Two things seem common in all of this. There have always been scandals, no matter which party forms government. It's a feature of poor governance in a fair democracy. So, with each passing moment we are uncannily reminded, in the midst of the saga, by the very people who have previously been similarly accused, of the importance of transparency and accountability and how the lack thereof can make our desperate situation worse. But according to the accused, these people have no moral authority to say anything.
Nothing seems to have changed over the years, except for how often we talk about and commit ourselves to be accountable and the type of scandal that surfaces. Why? Because scandals are just that; a controversy that hardly, if ever, provides an impetus to change laws and policies. A scandal, in my observation, is seemingly more intended to expel one party out of office rather than mobilising the electorate to demand more of/from elected officials (and their appointees) and ensure there is no reoccurrence of a particular procedural malpractice.
Look at what has been happening with the NHT/Outameni issue. As Kerron Williams says, we have been quite "tunnel-visioned [...] focusing on the sale and not on the larger points that elected officials must make all decisions in the interest of the public and must consult them at all times during their decision-making process." Therefore, he said, the JLP in its current messaging "is just a pot calling the kettle black".
The more things change ...
Things won't change when procedural breaches, for example, are made known to us from political party platforms.

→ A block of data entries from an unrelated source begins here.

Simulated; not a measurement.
{"formula": "KBrCl3", "space_group": "P1", "property": "spin–orbit splittings at the band edges", "method": {"name": "r²SCAN with spin–orbit coupling", "program": "dft", "known_error": "In our tests on 11 semiconductors with no atom heavier than tellurium, r²SCAN's split-off energies were typically 5% under the measured ones (in Carrier and Wei, arXiv:cond-mat/0403409), while its gaps are usually too narrow, and its spin splittings have had only one test against measurement (Sakano et al., arXiv:1205.3005)."}, "notes": ["The bands, and so the gap, were made self-consistent with spin–orbit coupling, with no atom moved.", "Coordinates of k are in the reciprocal axes of the conventional cell.", "The remaining notes are on the crystal's structure and ground state.", "The gap of a halide in r²SCAN+rVV10 is typically 25 to 35% too narrow, by our tests."], "structure": {"cell": {"a": 5.246, "b": 6.931, "c": 8.326, "alpha": 97.97, "beta": 90.19, "gamma": 100.09}, "sites": [["K", "1a", 0, 0, 0], ["K", "1a", 0.4759, 0.6451, 0.4805], ["Br", "1a", 0.4095, 0.1243, 0.3251], ["Br", "1a", 0.7588, 0.2829, 0.7333], ["Cl", "1a", 0.005, 0.8799, 0.3607], ["Cl", "1a", 0.2345, 0.6331, 0.1217], ["Cl", "1a", 0.4425, 0.476, 0.9551], ["Cl", "1a", 0.5039, -0.0321, 0.7869], ["Cl", "1a", 0.7858, 0.3343, 0.2754], ["Cl", "1a", 0.9763, 0.6008, 0.6947]], "relaxed_in": "r²SCAN+rVV10", "starting_structure": "a calculated one from the Open Quantum Materials Database"}, "values": {"r²SCAN_gap_without_the_coupling_eV": 2.63, "r²SCAN_gap_with_the_coupling_eV": 2.56, "valence_top_at": "near k = (0.5, −0.46, 0.42)", "conduction_bottom_at": "near k = (0, 0.5, −0.08)", "valence_spin_splitting_meV": 13, "valence_spin_splitting_coefficient_α_eV_Å": 0.1, "conduction_spin_splitting_meV": 12, "conduction_spin_splitting_coefficient_α_eV_Å": 0.12}, "ground_state": {"method": "r²SCAN+rVV10", "program": "dft", "energy_above_hull_meV_per_atom": 25, "magnetic_order": "none"}, "notes_on_the_results": {"notes": ["Without the coupling, neither edge is a threefold level that lies clear of the other bands, so no split-off energy is given.", "Spins at the valence edge: the band's two branches lie 13 meV apart. The edge lies 0.070 Å⁻¹ from the zone-boundary point k = (0.5, −0.5, 0.5), where time reversal makes them meet, and 3.5 meV higher than the band there. Near that point they part by 2αk, with a linear coefficient α of 0.10 eV Å roughly along [2 1 −3] and next to nothing across it. The spins keep mostly to one axis, roughly along [3 2 −1]. Their component along it makes up 100% of their squared length, with each direction of k weighted by its splitting squared. Rashba's pattern makes up 23% of the spins' squared length, with the same weights.", "Spins at the conduction edge: the band's two branches lie 12 meV apart. The edge lies 0.063 Å⁻¹ from the zone-boundary point k = (0, 0.5, 0), where time reversal makes them meet, and 4.1 meV lower than the band there. Near that point they part by 2αk, with a linear coefficient α of 0.12 eV Å roughly along [1 0 −1] and next to nothing across it. The spins keep mostly to one axis, roughly along [3 −1 3]. Their component along it makes up 100% of their squared length, with each direction of k weighted by its splitting squared. Rashba's pattern makes up 46% of the spins' squared length, with the same weights."]}, "run_times": {"this_property": ["r²SCAN single point (10 atoms, 36 k-points): 13 s on 4 vCPUs (Intel Xeon).", "r²SCAN single point (10 atoms, 140 k-points): 7 s on 16 vCPUs (AMD EPYC).", "r²SCAN single point with band energies (10 atoms, 36 k-points, bands at 130 k-points): 6 s on 16 vCPUs (AMD EPYC).", "r²SCAN single point with band energies (10 atoms, 36 k-points, bands at 52 k-points): 38 s on 4 vCPUs (Intel Xeon).", "r²SCAN+SOC single point with band energies (10 atoms, 36 k-points, with a search for the band edges over many further k-points): 22 s on 16 vCPUs (AMD EPYC).", "Together these used 13 vCPU-minutes."]}}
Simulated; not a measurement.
{"formula": "LaIrGe", "space_group": "P2_13", "property": "relaxed structure and formation energy", "method": {"name": "r²SCAN", "program": "our DFT code", "known_error": "On alloys and other crystals with few anions or none in our tests, it missed measured formation enthalpies by 0.05 eV per atom and volumes by 1.5% on average. Its competing phases and elements may have used any of our builds. Put on one zero, their energies agreed within 0.13 meV per atom in nine of ten, but about one magnetic run in fifty ended in another state."}, "notes": ["A learned potential took the relaxation's first steps, and DFT finished it. No distortion of lower symmetry was looked for, except any that an order of spins or orbitals brings, so the crystal may be unstable against one.", "The values with spin–orbit coupling rest on a further run, with no atom moved. All the others leave it out. In our tests on six compounds, our DFT code and VASP differed by 0.01 eV per atom on average in the coupling's effect on the formation energy.", "The hull is built from a list of measured and predicted phases of these elements, in the same method. Most of those were relaxed by a learned potential and then loosely by DFT, which in a few left the potential's cell as it was.", "In our tests the cohesive energies of 22 transition metals missed by 0.4 eV per atom on average, and a compound carries its elements' errors in proportion.", "The states at the Fermi level are averaged over about 0.1 eV.", "The formation energy is relative to double hcp La, fcc Ir and diamond Ge."], "structure": {"cell": {"a": 6.508}, "sites": [["La", "4a", 0.1154, 0.1154, 0.1154], ["Ir", "4a", 0.8139, 0.8139, 0.8139], ["Ge", "4a", 0.4107, 0.4107, 0.4107]], "relaxed_in": "r²SCAN", "before_relaxation": {"source": "a calculated one from the Alexandria database", "space_group": "P2_13", "cell": {"a": 6.54}, "sites": [["La", "4a", 0.1178, 0.1178, 0.1178], ["Ir", "4a", 0.812, 0.812, 0.812], ["Ge", "4a", 0.4129, 0.4129, 0.4129]]}}, "values": {"formation_energy_eV_per_atom": -0.944, "energy_above_hull_meV_per_atom": 0, "cohesive_energy_eV_per_atom": 5.92, "band_gap_eV": 0.0, "states_at_fermi_level_per_eV_per_atom": 0.28, "unenhanced_sommerfeld_coefficient_mJ_per_K2_per_mol_of_atoms": 0.65, "density_g_per_cm3": 9.73, "volume_Å3_per_atom": 22.97, "magnetic_order": "none", "formation_energy_with_spin_orbit_eV_per_atom": -0.931, "band_gap_with_spin_orbit_eV": 0.0, "states_at_fermi_level_with_spin_orbit_per_eV_per_atom": 0.28, "dimensions_of_bonding": 3, "is_polar": false, "nearest_neighbours_Å": {"Ir–Ge": 2.4, "La–Ir": 3.11}, "neighbours": {"La": "4 Ir (3 at 3.11 and 1 at 3.40 Å), 7 Ge (1 at 3.33, 3 at 3.36 and 3 at 3.68 Å) and 6 La at 3.99 Å [3 more Ir at 3.96 Å]", "Ir": "3 Ge at 2.40 Å and 4 La (3 at 3.11 and 1 at 3.40 Å)", "Ge": "3 Ir at 2.40 Å and 4 La (1 at 3.33 and 3 at 3.36 Å) [3 more La at 3.68 Å]"}, "lowest_mixture_of_other_formulas": [{"formula": "La4Ir4Ge3", "space_group": "C2/c", "share_of_atoms": 0.407, "formation_energy_eV_per_atom": -0.927, "structure_is_by_analogy": true}, {"formula": "La3Ir4Ge4", "space_group": "Immm", "share_of_atoms": 0.407, "formation_energy_eV_per_atom": -0.922, "structure_is_by_analogy": true}, {"formula": "La2IrGe2", "space_group": "C2/m", "share_of_atoms": 0.185, "formation_energy_eV_per_atom": -0.95, "structure_is_from": "Alexandria"}], "energy_above_that_mixture_meV_per_atom": -15}, "measured": ["Measured on GeIrLa (tI12 (LaPtSi), I41md): band gap 0 eV (a metal, no gap)."], "notes_on_the_results": {"notes": ["Another structure of this formula, one from the Materials Project in space group I4_1md, lies 7 meV per atom above the crystal.", "The relaxed crystal is itself among the listed phases, one built by analogy with a form of LaIrSi.", "No lower state came from starting with parallel spins.", "Its electrons could fill whole bands, but these overlap the next by at least 0.77 eV."]}, "run_times": {"relaxation_and_ground_state": ["The learned potential PET-MAD, first guess at the structure, which DFT may not use (12 atoms): 10 s on 4 vCPUs (Intel Xeon).", "Our DFT code, r²SCAN single point, 5 runs (12 atoms): from 16 s (128 k-points, light settings) to 43 s (432 k-points) on 4 vCPUs (Intel Xeon), summing to 2.4 min.", "Our DFT code, r²SCAN relaxation (12 atoms, 128 k-points, 6 steps): 43 s on 4 vCPUs (Intel Xeon).", "Our DFT code, r²SCAN single point with band energies (12 atoms, 250 k-points, bands at 58 k-points): 9 s on 16 vCPUs (AMD EPYC).", "Our DFT code, r²SCAN single point with density of states (12 atoms, 5×5×5 k-mesh, 10×10×10 k-mesh for the density of states): 9 s on 16 vCPUs (AMD EPYC).", "Our DFT code, r²SCAN+SOC single point with density of states (12 atoms, 5×5×5 k-mesh, 10×10×10 k-mesh for the density of states): 71 s on 16 vCPUs (Intel Xeon).", "Together these used 37 vCPU-minutes."]}}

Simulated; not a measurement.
{"formula": "Sn6SiO8", "space_group": "F-43m", "property": "Seebeck coefficient against doping and temperature", "of": {"carriers": "holes"}, "method": {"name": "Boltzmann equation at a constant relaxation time, on r²SCAN's bands with spin–orbit coupling", "program": "The DFT code and BoltzTraP2 26.3.1"}, "notes": ["BoltzTraP2 interpolated the bands from 95 k-points that symmetry leaves distinct, and misses further points near the edges by about 1 meV.", "Each mass is that of one parabolic band with as many holes and the same conductivity or Seebeck coefficient.", "While one sign of carrier conducts, the coefficient depends on how the relaxation time changes with energy, and not on its length. The second set of values has scattering in proportion to the density of states, which in doped crystals missed measurements by more, nearly always falling short, and sometimes had the wrong sign.", "The highest power factor is sought among the dopings of 10¹⁷ to 10²¹ per cm³ that give the coefficient the carriers' own sign, and leave the Fermi level within 0.5 eV of the gap.", "Doping only moves the Fermi level in the static crystal's bands, which is crude at 10²¹ per cm³. Phonon drag and polarons are left out, and whether the crystal can be so doped or so heated isn't calculated.", "The remaining notes are on the crystal's structure and ground state.", "The gap in r²SCAN is typically 20 to 30% too narrow, by our tests."], "caution": "Some of these results are doubtful; see the notes after them.", "structure": {"cell": {"a": 10.358}, "sites": [["Sn", "24f", 0.2411, 0, 0], ["Si", "4c", 0.25, 0.25, 0.25], ["O", "16e", 0.1579, 0.1579, 0.1579], ["O", "16e", 0.8964, 0.8964, 0.8964]], "relaxed_in": "r²SCAN", "starting_structure": "a calculated one from the Open Quantum Materials Database"}, "values": {"net_doping_per_cm3": [1e+18, 1e+19, 1e+20, 1e+21], "seebeck_coefficient_microvolt_per_K": {"300 K": [700, 502, 304, 110], "600 K": [751, 552, 354, 154], "900 K": [776, 578, 379, 178]}, "seebeck_coefficient_with_scattering_by_density_of_states_microvolt_per_K": {"300 K": [677, 479, 282, 96], "600 K": [737, 539, 341, 144], "900 K": [776, 580, 382, 188]}, "conductivity_over_relaxation_time_1e18_per_ohm_m_s": {"300 K": [0.019, 0.19, 1.9, 18], "600 K": [0.016, 0.16, 1.6, 15], "900 K": [0.014, 0.14, 1.3, 12]}, "undoped_seebeck_coefficient_microvolt_per_K": {"900 K": -568}, "undoped_seebeck_coefficient_with_scattering_by_density_of_states_microvolt_per_K": {"900 K": -922}, "undoped_conductivity_over_relaxation_time_1e18_per_ohm_m_s": {"900 K": 0.00043}, "undoped_carriers_of_each_sign_per_cm3": {"900 K": 7200000000000000.0}, "fermi_level_below_the_valence_band_top_eV": {"300 K": [-0.15, -0.09, -0.03, 0.06], "600 K": [-0.35, -0.23, -0.11, 0.03], "900 K": [-0.57, -0.39, -0.21, -0.01]}, "conductivity_mass_in_electron_masses": {"300 K": [1.5, 1.5, 1.5, 1.6], "600 K": [1.7, 1.7, 1.8, 1.9], "900 K": [2.1, 2.1, 2.1, 2.3]}, "seebeck_mass_in_electron_masses": {"300 K": [5.0, 4.9, 4.9, 4.0], "600 K": [3.7, 3.7, 3.6, 3.2], "900 K": [3.0, 3.0, 2.9, 2.6]}, "highest_power_factor_over_relaxation_time_1e10_W_per_m_K2_s": {"300 K": 26, "600 K": 36, "900 K": 40}, "doping_at_that_power_factor_per_cm3": {"300 K": 5e+20, "600 K": 7e+20, "900 K": 9e+20}, "seebeck_coefficient_at_that_power_factor_microvolt_per_K": {"300 K": 172, "600 K": 187, "900 K": 192}, "gap_of_these_bands_eV": 1.74}, "ground_state": {"method": "r²SCAN", "program": "dft", "energy_above_hull_meV_per_atom": 54, "magnetic_order": "none"}, "notes_on_the_results": {"notes": ["The bands have a gap of 1.74 eV, against a gap of 1.75 eV without spin–orbit coupling.", "Within 0.3 eV of their top, the valence bands have maxima at X (3 valleys) and at Γ (one valley, 0.03 eV lower). Valleys with a barrier of under 15 meV between them count as one.", "The undoped values hang on the gap, and the coefficient above all on the assumption that electrons and holes have the same relaxation time. At 900 K they hold only for a perfect crystal, since a real one's defects can outnumber so few carriers. At 900 K the coefficient can be tens of μV/K off, since the sums count no state over 18 kT from the Fermi level. At 300 and 600 K the gap is too wide for the sums to give them.", "The remaining notes are on the crystal's structure and ground state.", "Another structure of this formula, a measured one (COD 9010609) in space group P6_3mc, lies 9 meV per atom below the crystal."], "on_the_method": {"known_error": "In our only tests with gaps over 1 eV in r²SCAN, on three oxides and TiCoSb, whose gaps reach 2.2 eV, it fell short of all 14 measured coefficients, typically by a third."}}, "run_times": {"this_property": ["r²SCAN+SOC single point with band energies, 3 runs (15 atoms, 4×4×4 k-mesh): from 17 s (bands at 10 k-points) to 40 s (bands at 65 k-points) on 16 vCPUs (AMD EPYC), summing to 89 s.", "BoltzTraP2, band interpolation and Boltzmann transport (15 atoms, 10 bands, 95 irreducible k-points): 4 s on 4 vCPUs (AMD EPYC).", "BoltzTraP2, band interpolation and search for valleys (15 atoms, 10 bands, 95 irreducible k-points): 3 s on 4 vCPUs (AMD EPYC).", "Together these used 24 vCPU-minutes."]}}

If we are honest with ourselves, the public response and even the response by those who are being accused of wrongdoing is different when the information comes from the contractor general, auditor general, media or civil-society organisation.
Scandals are just controversy and one political party exposing the other's wrongdoing is like best friends in primary school sharing each other's secrets with classmates for some malicious purpose. Perhaps that's why some of us are being called an "articulate minority".
It is time we hear how we can make the state apparatus better. Bruce Golding was particularly good in this regard. We want to "believe again" that we the people have power, that better will come and that it is indeed good to be Jamaican and to live in Jamaica.
Let us do more than expose and call for resignations. Let us act in the interest of the people; in the interest of our country - not party.